Beginning at the line containing "Fe -0.018 0.009 8.224" in the material below and ending at the line containing "Ni 2.504 0.018 4.066", return each line exactly and add nothing.

Provided entries below:

Relaxed structures: FeRhNi6

One point defect at a time was put into FeRhNi6: Ni vacancy (site 1 of 2); Ni vacancy (site 2 of 2). The perfect cell has 24 atoms. Its lattice was held, and the atoms relaxed.

FeRhNi6 (P-6m2), spin-polarized, relaxed in r2SCAN:
{"group": "P-6m2", "cell": {"a": 5.033, "c": 4.088}, "sites": [["Fe", "1a", 0, 0, 0], ["Ni", "3j", 0.5013, 0.0025, 0], ["Ni", "3k", 0.3395, 0.1697, 0.5], ["Rh", "1d", "1/3", "2/3", 0.5]]}

FeRhNi6 (P-6m2), spin-polarized, relaxed in PBEsol:
{"group": "P-6m2", "cell": {"a": 5.002, "c": 4.061}, "sites": [["Fe", "1a", 0, 0, 0], ["Ni", "3j", 0.5021, 0.0043, 0], ["Ni", "3k", 0.3361, 0.1681, 0.5], ["Rh", "1d", "1/3", "2/3", 0.5]]}

A neutral Ni vacancy (site 1 of 2) in FeRhNi6 (P-6m2), 24-atom cell, spin-polarized, relaxed in r2SCAN:
23
Lattice="5.0326 0 4.088 -2.5163 4.3584 4.088 -2.5163 -4.3584 4.088" pbc="T T T"
Fe -2.479 -4.279 4.093
Ni 1.26 -2.18 4.114
Fe -0.05 -0.072 4.083
Ni 2.513 -0.011 4.116
Ni 1.246 2.149 4.072
Ni -1.25 2.188 4.06
Ni -1.237 -3.622 6.114
Ni 1.223 -3.615 6.13
Rh -2.472 -1.476 6.054
Ni -0.006 -1.476 6.117
Ni -3.757 0.743 6.147
Ni -1.29 0.748 6.134
Ni 1.277 0.734 6.135
Ni 3.752 0.739 6.132
Rh -0.002 2.907 6.132
Ni 2.519 2.885 6.129
Rh 2.559 -1.48 6.21
Ni -2.514 2.883 6.15
Ni 1.204 -2.19 8.178
Ni -2.515 -0.001 8.15
Fe 0 0 8.176
Ni 2.498 0.052 8.174
Ni 1.278 2.205 8.192

A neutral Ni vacancy (site 1 of 2) in FeRhNi6 (P-6m2), 24-atom cell, spin-polarized, relaxed in PBEsol:
23
Lattice="5.002 0 4.061 -2.501 4.3318 4.061 -2.501 -4.3318 4.061" pbc="T T T"
Ni 1.249 2.136 4.049
Ni -1.248 2.171 4.035
Fe -2.472 -4.263 4.067
Ni 1.237 -2.17 4.086
Fe -0.045 -0.06 4.055
Ni 2.498 -0.005 4.087
Rh -2.459 -1.465 6.014
Ni -1.235 -3.601 6.082
Ni 1.23 -3.601 6.093
Ni -0.007 -1.459 6.08
Ni -3.742 0.735 6.103
Ni -1.268 0.735 6.09
Ni 1.259 0.722 6.09
Ni 3.746 0.725 6.091
Ni -2.501 2.87 6.101
Rh -0.002 2.889 6.091
Ni 2.505 2.881 6.093
Rh 2.541 -1.47 6.169
Ni 1.199 -2.176 8.124
Ni -2.504 0.014 8.097
Fe -0.004 0.002 8.122
Ni 2.484 0.049 8.12
Ni 1.275 2.182 8.134

A neutral Ni vacancy (site 2 of 2) in FeRhNi6 (P-6m2), 24-atom cell, spin-polarized, relaxed in r2SCAN:
23
Lattice="5.0326 0 4.088 -2.5163 4.3584 4.088 -2.5163 -4.3584 4.088" pbc="T T T"
Ni -1.244 -2.19 4.081
Fe 0.009 -0.005 4.088
Ni 2.52 0.015 4.096
Ni -1.268 2.183 4.088
Ni 1.275 2.172 4.095
Ni -1.219 -3.61 6.125
Rh -2.515 -1.454 6.132
Ni 0.001 -1.498 6.139
Rh 2.478 -1.511 6.13
Ni -3.742 0.738 6.129
Ni 1.268 0.74 6.145
Ni 3.731 0.7 6.127
Ni -1.257 0.777 6.138
Ni -2.523 2.891 6.12
Ni 2.523 2.872 6.135
Rh 0.031 2.968 6.134
Ni 1.247 -2.201 8.177
Ni -2.503 0.021 8.175
Fe -0.018 0.009 8.224
Ni 2.508 0.006 8.176
Ni -1.27 2.168 8.168
Ni 1.254 2.182 8.176
Fe -0.017 0.011 12.216

A neutral Ni vacancy (site 2 of 2) in FeRhNi6 (P-6m2), 24-atom cell, spin-polarized, relaxed in PBEsol:
23
Lattice="5.002 0 4.061 -2.501 4.3318 4.061 -2.501 -4.3318 4.061" pbc="T T T"
Ni -1.23 -2.179 4.056
Fe 0.004 -0.002 4.061
Ni 2.504 0.018 4.066
Ni -1.265 2.166 4.064
Ni 1.272 2.155 4.066
Ni -1.227 -3.6 6.082
Ni 0.003 -1.469 6.1
Rh 2.463 -1.509 6.091
Rh -2.501 -1.444 6.091
Ni -3.733 0.727 6.09
Ni 1.253 0.727 6.103
Ni 3.726 0.694 6.09
Ni -1.239 0.758 6.093
Ni -2.504 2.883 6.08
Ni 2.506 2.87 6.093
Rh 0.038 2.953 6.092
Ni 1.235 -2.195 8.12
Ni -2.483 0.028 8.124
Ni 2.493 0.012 8.119
Ni -1.264 2.154 8.117
Ni 1.254 2.164 8.122
Fe -0.023 0.012 8.165
Fe -0.022 0.014 12.14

End of Provided entries.

Your response:
Fe -0.018 0.009 8.224
Ni 2.508 0.006 8.176
Ni -1.27 2.168 8.168
Ni 1.254 2.182 8.176
Fe -0.017 0.011 12.216

A neutral Ni vacancy (site 2 of 2) in FeRhNi6 (P-6m2), 24-atom cell, spin-polarized, relaxed in PBEsol:
23
Lattice="5.002 0 4.061 -2.501 4.3318 4.061 -2.501 -4.3318 4.061" pbc="T T T"
Ni -1.23 -2.179 4.056
Fe 0.004 -0.002 4.061
Ni 2.504 0.018 4.066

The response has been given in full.